The expected output is every entry, repeated word for word.
• • • • • • •
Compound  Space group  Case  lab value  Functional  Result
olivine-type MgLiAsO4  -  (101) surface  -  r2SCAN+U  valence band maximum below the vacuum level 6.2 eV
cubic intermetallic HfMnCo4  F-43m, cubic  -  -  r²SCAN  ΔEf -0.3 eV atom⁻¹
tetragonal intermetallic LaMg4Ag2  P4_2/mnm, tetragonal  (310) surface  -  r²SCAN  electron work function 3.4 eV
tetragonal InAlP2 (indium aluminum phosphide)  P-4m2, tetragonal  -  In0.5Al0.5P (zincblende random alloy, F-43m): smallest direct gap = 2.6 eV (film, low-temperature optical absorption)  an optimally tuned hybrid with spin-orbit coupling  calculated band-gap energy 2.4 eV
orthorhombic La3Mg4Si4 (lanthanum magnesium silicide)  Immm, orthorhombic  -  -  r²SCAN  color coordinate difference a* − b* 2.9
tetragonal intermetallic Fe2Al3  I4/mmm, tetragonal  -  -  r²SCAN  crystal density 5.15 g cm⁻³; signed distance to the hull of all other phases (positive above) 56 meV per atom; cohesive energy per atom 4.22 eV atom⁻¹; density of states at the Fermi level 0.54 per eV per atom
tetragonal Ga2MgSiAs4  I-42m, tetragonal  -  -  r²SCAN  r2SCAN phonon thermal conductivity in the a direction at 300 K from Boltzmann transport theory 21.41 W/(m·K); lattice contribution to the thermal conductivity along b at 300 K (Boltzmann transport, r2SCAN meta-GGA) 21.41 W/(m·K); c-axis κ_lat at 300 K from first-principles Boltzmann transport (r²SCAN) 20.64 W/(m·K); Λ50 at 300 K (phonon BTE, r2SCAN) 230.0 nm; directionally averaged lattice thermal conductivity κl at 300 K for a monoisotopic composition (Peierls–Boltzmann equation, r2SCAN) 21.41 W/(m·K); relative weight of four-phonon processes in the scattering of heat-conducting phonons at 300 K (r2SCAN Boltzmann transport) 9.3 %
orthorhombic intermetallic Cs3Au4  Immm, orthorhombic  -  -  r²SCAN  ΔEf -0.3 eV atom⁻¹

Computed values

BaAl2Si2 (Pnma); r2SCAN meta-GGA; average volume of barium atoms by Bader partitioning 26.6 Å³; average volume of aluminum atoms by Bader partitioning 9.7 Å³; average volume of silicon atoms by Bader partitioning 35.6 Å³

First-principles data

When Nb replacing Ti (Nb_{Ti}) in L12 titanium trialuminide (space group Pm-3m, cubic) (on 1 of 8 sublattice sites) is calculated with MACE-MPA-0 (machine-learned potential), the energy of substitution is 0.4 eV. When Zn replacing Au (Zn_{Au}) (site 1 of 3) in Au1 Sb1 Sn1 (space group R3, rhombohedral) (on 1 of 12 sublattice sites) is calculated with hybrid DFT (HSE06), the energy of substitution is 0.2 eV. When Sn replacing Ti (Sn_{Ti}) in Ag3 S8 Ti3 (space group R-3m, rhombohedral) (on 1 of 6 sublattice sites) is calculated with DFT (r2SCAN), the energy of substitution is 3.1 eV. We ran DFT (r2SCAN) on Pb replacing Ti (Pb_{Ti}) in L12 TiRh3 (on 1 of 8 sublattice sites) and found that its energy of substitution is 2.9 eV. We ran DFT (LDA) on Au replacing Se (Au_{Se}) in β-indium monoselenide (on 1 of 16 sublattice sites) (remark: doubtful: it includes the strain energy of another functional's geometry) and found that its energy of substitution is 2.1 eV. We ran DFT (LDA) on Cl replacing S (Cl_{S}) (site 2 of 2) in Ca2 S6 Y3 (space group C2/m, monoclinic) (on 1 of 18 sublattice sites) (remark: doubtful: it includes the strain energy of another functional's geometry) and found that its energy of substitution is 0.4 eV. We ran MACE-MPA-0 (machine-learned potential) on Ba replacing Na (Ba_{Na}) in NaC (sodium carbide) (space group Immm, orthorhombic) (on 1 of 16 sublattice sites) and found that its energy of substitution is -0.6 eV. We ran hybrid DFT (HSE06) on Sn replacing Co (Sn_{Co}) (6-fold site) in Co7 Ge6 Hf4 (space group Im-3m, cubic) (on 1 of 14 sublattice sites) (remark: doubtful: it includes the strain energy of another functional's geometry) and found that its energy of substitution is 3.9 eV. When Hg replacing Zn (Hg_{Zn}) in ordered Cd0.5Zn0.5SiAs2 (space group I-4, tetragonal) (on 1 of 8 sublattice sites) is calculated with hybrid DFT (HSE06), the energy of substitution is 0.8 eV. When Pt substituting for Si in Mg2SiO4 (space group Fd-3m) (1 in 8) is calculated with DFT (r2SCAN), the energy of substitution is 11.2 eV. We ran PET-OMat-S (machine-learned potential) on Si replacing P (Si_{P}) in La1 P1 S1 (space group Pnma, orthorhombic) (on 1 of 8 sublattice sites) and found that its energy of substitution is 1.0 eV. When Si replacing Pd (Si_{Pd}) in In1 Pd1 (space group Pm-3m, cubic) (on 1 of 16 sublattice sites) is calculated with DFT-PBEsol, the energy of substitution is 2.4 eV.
• • • • • • •
(Result of this task)
Compound  Space group  Case  lab value  Functional  Result
olivine-type MgLiAsO4  -  (101) surface  -  r2SCAN+U  valence band maximum below the vacuum level 6.2 eV
cubic intermetallic HfMnCo4  F-43m, cubic  -  -  r²SCAN  ΔEf -0.3 eV atom⁻¹
tetragonal intermetallic LaMg4Ag2  P4_2/mnm, tetragonal  (310) surface  -  r²SCAN  electron work function 3.4 eV
tetragonal InAlP2 (indium aluminum phosphide)  P-4m2, tetragonal  -  In0.5Al0.5P (zincblende random alloy, F-43m): smallest direct gap = 2.6 eV (film, low-temperature optical absorption)  an optimally tuned hybrid with spin-orbit coupling  calculated band-gap energy 2.4 eV
orthorhombic La3Mg4Si4 (lanthanum magnesium silicide)  Immm, orthorhombic  -  -  r²SCAN  color coordinate difference a* − b* 2.9
tetragonal intermetallic Fe2Al3  I4/mmm, tetragonal  -  -  r²SCAN  crystal density 5.15 g cm⁻³; signed distance to the hull of all other phases (positive above) 56 meV per atom; cohesive energy per atom 4.22 eV atom⁻¹; density of states at the Fermi level 0.54 per eV per atom
tetragonal Ga2MgSiAs4  I-42m, tetragonal  -  -  r²SCAN  r2SCAN phonon thermal conductivity in the a direction at 300 K from Boltzmann transport theory 21.41 W/(m·K); lattice contribution to the thermal conductivity along b at 300 K (Boltzmann transport, r2SCAN meta-GGA) 21.41 W/(m·K); c-axis κ_lat at 300 K from first-principles Boltzmann transport (r²SCAN) 20.64 W/(m·K); Λ50 at 300 K (phonon BTE, r2SCAN) 230.0 nm; directionally averaged lattice thermal conductivity κl at 300 K for a monoisotopic composition (Peierls–Boltzmann equation, r2SCAN) 21.41 W/(m·K); relative weight of four-phonon processes in the scattering of heat-conducting phonons at 300 K (r2SCAN Boltzmann transport) 9.3 %
orthorhombic intermetallic Cs3Au4  Immm, orthorhombic  -  -  r²SCAN  ΔEf -0.3 eV atom⁻¹

Computed values

BaAl2Si2 (Pnma); r2SCAN meta-GGA; average volume of barium atoms by Bader partitioning 26.6 Å³; average volume of aluminum atoms by Bader partitioning 9.7 Å³; average volume of silicon atoms by Bader partitioning 35.6 Å³

First-principles data

When Nb replacing Ti (Nb_{Ti}) in L12 titanium trialuminide (space group Pm-3m, cubic) (on 1 of 8 sublattice sites) is calculated with MACE-MPA-0 (machine-learned potential), the energy of substitution is 0.4 eV. When Zn replacing Au (Zn_{Au}) (site 1 of 3) in Au1 Sb1 Sn1 (space group R3, rhombohedral) (on 1 of 12 sublattice sites) is calculated with hybrid DFT (HSE06), the energy of substitution is 0.2 eV. When Sn replacing Ti (Sn_{Ti}) in Ag3 S8 Ti3 (space group R-3m, rhombohedral) (on 1 of 6 sublattice sites) is calculated with DFT (r2SCAN), the energy of substitution is 3.1 eV. We ran DFT (r2SCAN) on Pb replacing Ti (Pb_{Ti}) in L12 TiRh3 (on 1 of 8 sublattice sites) and found that its energy of substitution is 2.9 eV. We ran DFT (LDA) on Au replacing Se (Au_{Se}) in β-indium monoselenide (on 1 of 16 sublattice sites) (remark: doubtful: it includes the strain energy of another functional's geometry) and found that its energy of substitution is 2.1 eV. We ran DFT (LDA) on Cl replacing S (Cl_{S}) (site 2 of 2) in Ca2 S6 Y3 (space group C2/m, monoclinic) (on 1 of 18 sublattice sites) (remark: doubtful: it includes the strain energy of another functional's geometry) and found that its energy of substitution is 0.4 eV. We ran MACE-MPA-0 (machine-learned potential) on Ba replacing Na (Ba_{Na}) in NaC (sodium carbide) (space group Immm, orthorhombic) (on 1 of 16 sublattice sites) and found that its energy of substitution is -0.6 eV. We ran hybrid DFT (HSE06) on Sn replacing Co (Sn_{Co}) (6-fold site) in Co7 Ge6 Hf4 (space group Im-3m, cubic) (on 1 of 14 sublattice sites) (remark: doubtful: it includes the strain energy of another functional's geometry) and found that its energy of substitution is 3.9 eV. When Hg replacing Zn (Hg_{Zn}) in ordered Cd0.5Zn0.5SiAs2 (space group I-4, tetragonal) (on 1 of 8 sublattice sites) is calculated with hybrid DFT (HSE06), the energy of substitution is 0.8 eV. When Pt substituting for Si in Mg2SiO4 (space group Fd-3m) (1 in 8) is calculated with DFT (r2SCAN), the energy of substitution is 11.2 eV. We ran PET-OMat-S (machine-learned potential) on Si replacing P (Si_{P}) in La1 P1 S1 (space group Pnma, orthorhombic) (on 1 of 8 sublattice sites) and found that its energy of substitution is 1.0 eV. When Si replacing Pd (Si_{Pd}) in In1 Pd1 (space group Pm-3m, cubic) (on 1 of 16 sublattice sites) is calculated with DFT-PBEsol, the energy of substitution is 2.4 eV.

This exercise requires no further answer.